* _SOURCE TEXT_
[Start of section]

Thursday 3 October 2013

Sharif CTF Quals 2013 - Exploiting 200 - sweet

Task:
nc ctf.sharif.edu 15478
This service accepts our input and echoes it using variant of printf function. As you might have already understood there will be a format string vulnerability.

Our attack will consist of the following steps:
1) locate target string to print
2) locate our input on the stack. Calculate argument number.
3) input address from step 1 and valid %s parameter to read the key.

Firstly, we have to find our target. There is a string located in the .bss segment that stored the flag that was read from file. We can obtain it's address using objdump -t sweet. It's 0x0804b0c0 .

Secondly, we will locate our input using gdb. Let's set breakpoint somewhere in serve function, enable child debugging after fork (set follow-fork child). Then print approximate $esp and a lot of values on the stack to locate your input. You can calculate the offset without printing stack but that will require some math and assembly skills :) . In my case $esp was 0xffffd510 and input was located at the 0xffffd51c . After testing near values it is shown that 265 argument is 4-byte dword from our input.



So all we have to do is to change address.
Script that do the work:
require "socket"

(265..265).each do |arg|
  sock = TCPSocket.new("ctf.sharif.edu", 15478)
  sock.puts(("\xc0\xb0\x04\x08%#{arg}$08x - %#{arg}$s"))
  puts "ARG: #{arg}"
  1.times do
    result = sock.gets
    puts result
  end
  sock.close
  sleep(1)

[End of section]

* _EXERCISE INSTRUCTIONS_
According to the write-up on the "sweet" challenge, in which segment is the string that stored the flag located?

* _ENTRIES SHOWN_
[Start of section]

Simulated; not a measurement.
{"formula": "C22H13BrO3", "space_group": "P-1", "property": "orbital make-up of the electronic states", "method": {"name": "r²SCAN+rVV10, with Löwdin's projections of the states", "program": "our DFT code", "known_error": "In our tests on 61 crystals, our DFT code and VASP agreed within 0.05 eV on a centre and 1 point on a share nine times in ten, but another choice of orbitals often changes a share by 10 to 60% of itself, and typically moves a centre by 0.1 eV, or by 0.3 for an early metal's d and 0.7 for a metal's p."}, "notes": ["Our DFT code projects the states on free atoms' orbitals, made orthogonal by Löwdin's method, and our own script averages over energy, so counts and shares are approximate.", "A shell's centre is the mean energy of the middle 80% of its filled states, over all its element's atoms, and its marks are the means around their 10% and 90% points. Its count includes its share of the bonds, so a formally empty shell has one too.", "What a shell has below the lowest energy that is counted, as in the 2s bands of N, O and F, is left out, so its count can be short.", "Energies are from the valence-band top, and states are counted down to −12 eV. A shell may have gaps between its marks, so its centre is a mean and needn't be a level. Weight in a distant band can pull a mark far out, and the centre too.", "The shares of the highest filled and the lowest empty state are means over any states that are degenerate with them. Those within 0.3 eV can differ, since a flatter band nearby can outweigh that state.", "The rest of the states lies in shells that aren't named, such as most elements' outer s, or in no orbital, as between the atoms.", "These states are calculated without spin–orbit coupling, which would split Br 4p."], "caution": "The crystal's structure or ground state is in some doubt; see the notes after the results.", "values": {"filled_shells": {"C 2p": {"electrons_per_atom": 2.7, "centre_eV": -4.89, "lower_mark_eV": -9.4, "upper_mark_eV": -1.1}, "H 1s": {"electrons_per_atom": 0.7, "centre_eV": -5.4, "lower_mark_eV": -9.5, "upper_mark_eV": -3.0}, "O 2p": {"electrons_per_atom": 4.6, "centre_eV": -3.44, "lower_mark_eV": -6.7, "upper_mark_eV": -0.6}, "Br 4p": {"electrons_per_atom": 5.0, "centre_eV": -2.31, "lower_mark_eV": -5.5, "upper_mark_eV": -0.8}}, "shares_within_0.3_eV_of_the_valence_band_top_percent": {"C 2p": 65, "O 2p": 17, "Br 4p": 14, "H 1s": 2, "the rest": 2}, "shares_within_0.3_eV_of_the_conduction_band_bottom_percent": {"C 2p": 73, "O 2p": 22, "H 1s": 1, "Br 4p": 1, "the rest": 3}, "shares_of_the_highest_filled_state_percent": {"C 2p": 65, "O 2p": 22, "Br 4p": 9, "H 1s": 1, "the rest": 2}, "shares_of_the_lowest_empty_state_percent": {"C 2p": 74, "O 2p": 22, "H 1s": 1, "the rest": 3}}, "structure": {"cell": {"a": 6.825, "b": 10.139, "c": 12.382, "alpha": 75.17, "beta": 76.63, "gamma": 79.74}, "sites": [["C", "2i", 0.0317, 0.2475, 0.453], ["C", "2i", 0.0545, 0.6831, 0.4609], ["C", "2i", 0.0763, 0.8418, 0.5719], ["C", "2i", 0.1816, 0.7556, 0.0382], ["C", "2i", 0.1844, 0.8526, 0.0984], ["C", "2i", 0.2281, 0.79, 0.9195], ["C", "2i", 0.2365, 0.0803, 0.1129], ["C", "2i", 0.235, 0.9834, 0.0416], ["C", "2i", 0.2488, 0.7029, 0.398], ["C", "2i", 0.2698, 0.2203, 0.0517], ["C", "2i", 0.2689, 0.8637, 0.5089], ["C", "2i", 0.2751, 0.9201, 0.8618], ["C", "2i", 0.2801, 0.0193, 0.9215], ["C", "2i", 0.3123, 0.4706, 0.6594], ["C", "2i", 0.3178, 0.2556, 0.9369], ["C", "2i", 0.3272, 0.1583, 0.8671], ["C", "2i", 0.3413, 0.6223, 0.3106], ["C", "2i", 0.3558, 0.7958, 0.4214], ["C", "2i", 0.3691, 0.3914, 0.8636], ["C", "2i", 0.3929, 0.2209, 0.7557], ["C", "2i", 0.4334, 0.3664, 0.7424], ["C", "2i", 0.4471, 0.1683, 0.6509], ["H", "2i", 0.0261, 0.3881, 0.5584], ["H", "2i", 0.0075, 0.8953, 0.6395], ["H", "2i", 0.1422, 0.6542, 0.083], ["H", "2i", 0.1432, 0.8315, 0.1905], ["H", "2i", 0.1831, 0.2628, 0.4046], ["H", "2i", 0.1498, 0.4667, 0.6914], ["H", "2i", 0.2249, 0.7153, 0.8713], ["H", "2i", 0.2355, 0.4691, 0.8702], ["H", "2i", 0.3042, 0.9462, 0.7699], ["H", "2i", 0.3507, 0.9367, 0.5251], ["H", "2i", 0.3513, 0.4487, 0.5745], ["H", "2i", 0.3446, 0.5746, 0.652], ["H", "2i", 0.4876, 0.4286, 0.8896], ["O", "2i", 0.2128, 0.0432, 0.2171], ["O", "2i", 0.2487, 0.5453, 0.2862], ["O", "2i", 0.3403, 0.1019, 0.624], ["Br", "2i", 0.2508, 0.3499, 0.1402]], "relaxed_in": "r²SCAN+rVV10", "starting_structure": "a measured one from the Crystallography Open Database"}, "ground_state": {"method": "r²SCAN+rVV10", "program": "our DFT code", "energy_above_hull_meV_per_atom": 238, "magnetic_order": "none"}, "notes_on_the_results": {"notes": ["The remaining notes are on the crystal's structure and ground state.", "In our tests on crystals of molecules, so narrow a gap in r²SCAN+rVV10 was typically 25 to 40% narrower than HSE06's, which may itself be too narrow."]}, "run_times": {"this_property": ["Our DFT code, r²SCAN+rVV10 single point with density of states (78 atoms, 36 k-points, 270-point k-mesh for the density of states): 4.9 min on 16 vCPUs (Intel Xeon)."]}}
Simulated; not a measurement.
{"formula": "Ni2RuPtAl4", "space_group": "R-3m", "property": "relaxed structure and formation energy", "method": {"name": "r²SCAN", "program": "dft", "known_error": "On alloys and other crystals with few anions or none in our tests, it missed measured formation enthalpies by 0.05 eV per atom and volumes by 1.5% on average. Its competing phases and elements may have used any of our builds. Put on one zero, their energies agreed within 0.13 meV per atom in nine of ten, but about one magnetic run in fifty ended in another state."}, "notes": ["A learned potential took the relaxation's first steps, and DFT finished it. No distortion of lower symmetry was looked for, except any that an order of spins or orbitals brings, so the crystal may be unstable against one.", "The values with spin–orbit coupling rest on a further run, with no atom moved. All the others leave it out.", "The hull is built from a list of measured and predicted phases of these elements, in the same method. Most of those were relaxed by a learned potential and then loosely by DFT, which in a few left the potential's cell as it was.", "In our tests the cohesive energies of 22 transition metals missed by 0.4 eV per atom on average, and a compound carries its elements' errors in proportion.", "The states at the Fermi level are averaged over about 0.1 eV.", "A label such as Al1 counts that element's sites, in the structure's order.", "Our list of phases has no other structure of this formula, so none was compared."], "caution": "Some of these results are doubtful; see the notes after them.", "values": {"formation_energy_eV_per_atom": -0.773, "energy_above_hull_meV_per_atom": 70, "cohesive_energy_eV_per_atom": 5.23, "band_gap_eV": 0.0, "states_at_fermi_level_per_eV_per_atom": 0.64, "unenhanced_sommerfeld_coefficient_mJ_per_K2_per_mol_of_atoms": 1.52, "density_g_per_cm3": 8.4, "volume_Å3_per_atom": 12.88, "magnetic_order": "none", "kind_of_order_is_decided_in_this_method": false, "list_of_orders": [{"order": "parallel spins", "energy_meV_per_magnetic_atom": -0.7}, {"order": "no moments", "energy_meV_per_magnetic_atom": 0}], "formation_energy_with_spin_orbit_eV_per_atom": -0.765, "band_gap_with_spin_orbit_eV": 0.0, "states_at_fermi_level_with_spin_orbit_per_eV_per_atom": 0.66, "dimensions_of_bonding": 3, "is_polar": false, "nearest_neighbours_Å": {"Ni–Al": 2.5, "Ru–Al": 2.53, "Pt–Al": 2.57}, "neighbours": {"Ni": "8 Al at 2.50 to 2.68 Å, 3 Ru at 2.92 Å and 3 Pt at 2.98 Å", "Ru": "8 Al (2 at 2.53 and 6 at 2.54 Å) and 6 Ni at 2.92 Å", "Pt": "8 Al (6 at 2.57 and 2 at 2.60 Å) and 6 Ni at 2.98 Å", "Al1": "1 Ru at 2.53 Å, 4 Ni (3 at 2.55 and 1 at 2.68 Å), 3 Pt at 2.57 Å and 6 Al (3 at 2.94 and 3 at 3.01 Å)", "Al2": "4 Ni (1 at 2.50 and 3 at 2.54 Å), 3 Ru at 2.54 Å, 1 Pt at 2.60 Å and 6 Al (3 at 2.92 and 3 at 2.94 Å)"}, "lowest_mixture_of_other_formulas": [{"formula": "NiAl", "space_group": "Pm-3m", "share_of_atoms": 0.5, "formation_energy_eV_per_atom": -0.676, "structure_is_from": "the Materials Project"}, {"formula": "RuPtAl2", "space_group": "P4/mmm", "share_of_atoms": 0.5, "formation_energy_eV_per_atom": -1.01, "structure_is_from": "OQMD"}], "energy_above_that_mixture_meV_per_atom": 70}, "structure": {"cell": {"a": 4.162, "c": 20.613}, "sites": [["Ni", "6c", 0, 0, 0.2525], ["Ru", "3a", 0, 0, 0], ["Pt", "3b", 0, 0, 0.5], ["Al", "6c", 0, 0, 0.1225], ["Al", "6c", 0, 0, 0.3737]], "relaxed_in": "r²SCAN", "before_relaxation": {"source": "a calculated one from the Alexandria database", "space_group": "R-3m", "cell": {"a": 4.204, "c": 20.749}, "sites": [["Ni", "6c", 0, 0, 0.2519], ["Ru", "3a", 0, 0, 0], ["Pt", "3b", 0, 0, 0.5], ["Al", "6c", 0, 0, 0.1225], ["Al", "6c", 0, 0, 0.3733]]}}, "notes_on_the_results": {"notes": ["In a separate calculation of its elastic constants at 0 K, a strain lowered the structure's energy, so it came out mechanically unstable. These values are for it undistorted.", "The formation energy is relative to ferromagnetic fcc Ni, hcp Ru, fcc Pt and fcc Al.", "The magnetic order is undecided, since the lowest states are too close to rank with confidence. One of them has a net moment of 0.3 μB per formula unit, and the values are for another.", "This is the lowest state found from eight collinear starts. The list's distances and energies, per Ni or Ru atom, are from rougher runs with fewer k-points, on the structure relaxed from parallel spins. The differences below zero are too small for those runs to tell, and the lowest had no final run."]}, "run_times": {"relaxation_and_ground_state": ["The learned potential PET-OMat, first guess at the structure, which DFT may not use (8 atoms): 10 s on 4 vCPUs (AMD EPYC).", "r²SCAN single point, 10 runs: from 5 s (8 atoms, 338 k-points, light settings) to 31 s (16 atoms, 169 k-points, spin-polarised, light settings) on 4 vCPUs, summing to 2.2 min.", "r²SCAN single point, 2 runs (16 atoms, 196 k-points, spin-polarised, light settings): 19 to 25 s each on 16 vCPUs (AMD EPYC).", "r²SCAN relaxation (8 atoms, 392 k-points, 5 steps): 16 s on 4 vCPUs (Intel Xeon).", "r²SCAN relaxation (8 atoms, 864 k-points, 5 steps): 7 s on 16 vCPUs (AMD EPYC).", "r²SCAN single point with band energies (8 atoms, 500 k-points, bands at 213 k-points): 10 s on 4 vCPUs (AMD EPYC).", "r²SCAN single point with density of states (8 atoms, 196 k-points, 1,568-point k-mesh for the density of states): 8 s on 4 vCPUs (AMD EPYC).", "r²SCAN+SOC single point with density of states (8 atoms, 196 k-points, 1,568-point k-mesh for the density of states): 13 s on 16 vCPUs (AMD EPYC).", "Together these used 29 vCPU-minutes."]}}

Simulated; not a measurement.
{"formula": "AcCo4O8", "space_group": "C2/m", "property": "refractive index and optical absorption", "method": {"name": "r²SCAN+U by independent particles, moved to HSE06's gap, without excitons, local fields, phonons or spin–orbit coupling", "program": "dft", "known_error": "We have no test on magnets, and in our tests on 54 other crystals with direct gaps over 1.2 eV, it missed the refractive index measured below the gap by 3% on average."}, "notes": ["In a magnet one shift for all transitions is crude, and those within an ion's own shell, which colour many such crystals, are missing.", "The onsets share the error of HSE06's gap. In our tests on 44 magnetic insulators of 3d metals, HSE06 missed the measured gap, mostly an edge of absorption, by 0.7 eV on average, and was usually too wide.", "The remaining notes are on the crystal's structure and ground state.", "In our tests on oxides, the gap in r²SCAN with a U missed measured ones by 0.5 eV on average, and was about as often too wide as too narrow.", "r²SCAN+U can choose the wrong magnetic order, or give one to a crystal that really has none.", "With a U, an order of the d orbitals can distort a crystal far more than it really does."], "caution": "The crystal's structure or ground state is in some doubt; see the notes after the results.", "values": {"refractive_index_at_long_wavelengths": 2.29, "electronic_permittivity": 5.24, "refractive_index_at_589_nm": 2.46, "refractive_index_at_589_nm_by_polarisation": {"nearly perpendicular to the ab plane": 2.22, "along b": 2.49, "at 6° from a": 2.66}, "birefringence_at_long_wavelengths": 0.296, "birefringence_at_589_nm": 0.434, "abbe_number": null, "onset_of_direct_absorption_at_1_per_μm_eV": 2.6, "onset_above_band_gap_eV": 0.32, "onset_of_direct_absorption_at_10_per_μm_eV": 2.72, "direct_absorption_at_589_nm_per_μm": 0, "efficiency_of_an_ideal_solar_cell_0.5_μm_thick_by_direct_absorption_percent": 9.4}, "structure": {"cell": {"a": 9.729, "b": 5.634, "c": 6.759, "beta": 119.94}, "sites": [["Co", "2a", 0, 0, 0], ["Co", "2b", 0, 0.5, 0], ["Co", "4e", 0.25, 0.25, 0], ["Ac", "2c", 0, 0, 0.5], ["O", "4i", 0.2208, 0, 0.1645], ["O", "4i", 0.2747, 0, 0.8298], ["O", "8j", 0.0233, 0.2478, 0.8299]], "relaxed_in": "r²SCAN+U (U = 2.3 eV on Co)", "starting_structure": "a guess, made by putting other elements into another crystal's structure, and relaxing or resizing it with learned potentials"}, "ground_state": {"method": "r²SCAN+U", "program": "dft", "energy_above_hull_meV_per_atom": 36, "magnetic_order": "antiferromagnetic", "kind_of_order_is_decided_in_this_method": false}, "notes_on_the_results": {"notes": ["Every transition is moved up by 1.13 eV, which makes the least direct gap 2.54 eV, as in HSE06. The band gap in HSE06 is 2.29 eV, and without phonons nothing is absorbed between the two.", "The transition across r²SCAN+U's least direct gap is weak: its Kane energy 2|p|²/m is 0.04 eV, as a mean over polarisations. The first transition at that point whose mean Kane energy is 1 eV or more lies 2.69 eV higher.", "Some polarisation reaches 1 per μm at 2.55 eV, and at 2.68 eV all of them do, a spread of 0.13 eV. The first polarisation lies at 8° from a and the last along b, 90° apart.", "Up to 10 eV, the mean ε₂, smoothed by 0.1 eV, has peaks of 6.4 at 5.5 eV and 5.0 at 7.4 eV.", "The mean index rises by 0.2659 from 656 to 486 nm, for an Abbe number of 5.5, which doesn't count, since the crystal absorbs at or near those wavelengths.", "Sunlight (AM1.5G) offers 9.2 mA/cm² above the band gap of 2.29 eV, of which a film 500 nm thick on a mirror, with no reflection at its front, absorbs 5.2 by direct transitions. With only the radiative loss of a perfect absorber with that gap, a film's efficiency would be 9.4%.", "The remaining notes are on the crystal's structure and ground state.", "The crystal's relaxation began in space group R-3m with 13 atoms in the primitive cell, and didn't keep that symmetry.", "One compound that might be among its lowest competing phases, Ac₄Co₆O₁₉ (structure by analogy, space group I23, with 29 atoms in its primitive cell), went uncalculated, so the energy above the hull may be too low.", "The magnetic order is undecided, since the lowest states are too close to rank with confidence."]}, "run_times": {"this_property": ["HSE06 single point with band energies (26 atoms, 15 k-points, bands at 2 k-points, spin-polarised): 2.7 min on 32 vCPUs (Intel Xeon).", "r²SCAN+U single point with independent-particle optics, 2 runs (26 atoms, 144 k-points, spin-polarised): 6.5 min (1 k-point for the optics, 97 empty bands) and 44 min (136 empty bands, k·p interpolation between the k-points) on 16 vCPUs.", "Together these used 15 vCPU-hours."]}}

[End of section]

* _SOLUTION_
It is located in the .bss segment.